Neter et al. fit the following model to these data:
y = b0 + b1*xg + b3*exp(b2*x)
In this model, xg denotes a coding variable that identifies each plant (plant A = 0; plant B = 1; the same codes are used in Learning.sta). If parameter b1 is significant then it can be concluded that there is a significant constant (or additive) difference between groups.
- Specifying the analysis
- In this example, the least-squares loss function will be used during parameter estimation. STATISTICA implements specific algorithms that are particularly efficient for estimating arbitrary (user-defined) regression models fitted by minimizing the least squares loss function. See also
Nonlinear Estimation Procedures - Least Squares Estimation for additional details. However, for illustration purposes, in this example we will use the more general methods that can accommodate custom loss functions as well.
Select Nonlinear Estimation from the Statistics - Advanced Linear/Nonlinear Models menu to display the Nonlinear Estimation Startup Panel. Double-click the User-specified regression, custom loss function option in the Startup Panel. Click the Function to be estimated & loss function button in the User-Specified Regression, Custom Loss dialog to display the Estimated function and loss function dialog. Now enter the regression equation: v3=b0+b1*v1+b3*exp(b2*v2) in the Estimated function box and accept the default ordinary least squares loss function in the Loss function box.
In this case, the variables have been referenced via the Vxxx convention (where xxx is a variable number), and bx was used to refer to the parameters. Thus, typing in this formula is not that difficult (i.e., lengthy). However, note that you can also easily save the formulas via the Save As button and open them at a later time using the Open button.
- Estimating the parameters
- Now, click the OK button on both the
Estimated function and loss function and User-Specified Regression, Custom Loss dialogs to continue on to the
Model Estimation dialog. It turns out that with the default start values, the only estimation procedure that will "handle" this equation is the Rosenbrock pattern search method (or method for rotating coordinates; refer to the estimation methods described in the Introductory Overviews). However, even if it fails to converge completely, it will produce "workable" start values that can be specified for the Quasi-Newton algorithm.

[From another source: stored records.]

compound & theory & remark & result \\
\hline
interface of Al0.4375Ga0.5625As0.9375Sb0.0625 with In0.375Ga0.625As, (001) orientation, at the in-plane lattice constant of InP & ML-HSE06 + spin-orbit coupling & this method failed a lab check & VBM of Al0.4375Ga0.5625As0.9375Sb0.0625 relative to In0.375Ga0.625As -0.05 eV \\
Hg0.25Mg0.75Se0.75Te0.25/InP on In0.5Ga0.5As(001) & ML-HSE06 + spin-orbit coupling & this method failed a lab check & VBM of Hg0.25Mg0.75Se0.75Te0.25 relative to InP -0.21 eV \\
In0.6875Ga0.3125As/CdS0.875Se0.125 on InP(001) & ML-HSE06 + spin-orbit coupling & this method failed a lab check & VBM of In0.6875Ga0.3125As relative to CdS0.875Se0.125 1.28 eV \\
Hg0.4375Cd0.5625S/In0.5625Al0.1875Ga0.25As on In0.625Ga0.375As(001) & ML-HSE06 + spin-orbit coupling & this method failed a lab check & VBM of Hg0.4375Cd0.5625S relative to In0.5625Al0.1875Ga0.25As -0.83 eV \\
In0.1875Al0.8125As/In0.3125Ga0.6875As0.5Sb0.5 on GaAs(001) & ML-HSE06 + spin-orbit coupling & this method failed a lab check & VBM of In0.1875Al0.8125As relative to In0.3125Ga0.6875As0.5Sb0.5 -1.17 eV \\
interface of Al0.9375Ga0.0625Sb with In0.3125Al0.6875As, (001) orientation, at the in-plane lattice constant of InP & ML-HSE06 + spin-orbit coupling & this method failed a lab check & VBM of Al0.9375Ga0.0625Sb relative to In0.3125Al0.6875As 0.80 eV \\
interface of In0.1875Ga0.8125As with In0.5Al0.5As0.0625P0.9375, (110) orientation, at the in-plane lattice constant of AlAs & ML-HSE06 + spin-orbit coupling & this method failed a lab check & VBM of In0.1875Ga0.8125As relative to In0.5Al0.5As0.0625P0.9375 0.79 eV \\
Si/Si0.96875Ge0.03125 on Si0.5Ge0.5(001) & ML-HSE06 + spin-orbit coupling & this method failed a lab check & VBM of Si relative to Si0.96875Ge0.03125 -0.02 eV \\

You can try the other algorithms with the default start values. For example, the Quasi-Newton method will move the first parameter into a completely wrong direction and Simplex refuses to converge.
Now select the Rosenbrock and quasi-Newton method from the Estimation method drop-down box and also select the Asymptotic standard errors check box on the Advanced tab. Then, click the Start values button to display the Specify start values dialog. Set all initial parameter estimates to 0 by entering 0 in the Common Value box and clicking the Apply button.
Click the OK button in this dialog and again in the Model Estimation dialog to begin the estimation. Note that on slower computers, this estimation may take a while. In this case, instead of choosing the method described here, enter start values that are similar but not identical to the final parameters and then use Quasi-Newton for estimating the parameters; this will speed up the estimation.
After about 8 iterations, the Rosenbrock method will quit and STATISTICA will continue with the Quasi-Newton method, starting where the Rosenbrock method left off. After only 11 additional Quasi-Newton iterations, the estimation process will converge and the Results dialog will appear.
- Reviewing results
- As you can see, over 99% of the variability in the efficiency index can be accounted for. Now, click the Fitted 3D function & observed values button on the
Quick tab to visually check the closeness of the fit of the model to the data.
Now, look at the parameter estimates by clicking the Summary: Parameters & standard error button.
The crucial parameter b1 is highly significant (p<.001); thus, you can conclude that the two plants do indeed differ in their efficiency. Return to the Results dialog and click the Normal probability plot of residuals button on the Residuals tab to make sure that the model is appropriate.
All points are very close to the line denoting the normal distribution; therefore, it can be concluded that the model is quite appropriate.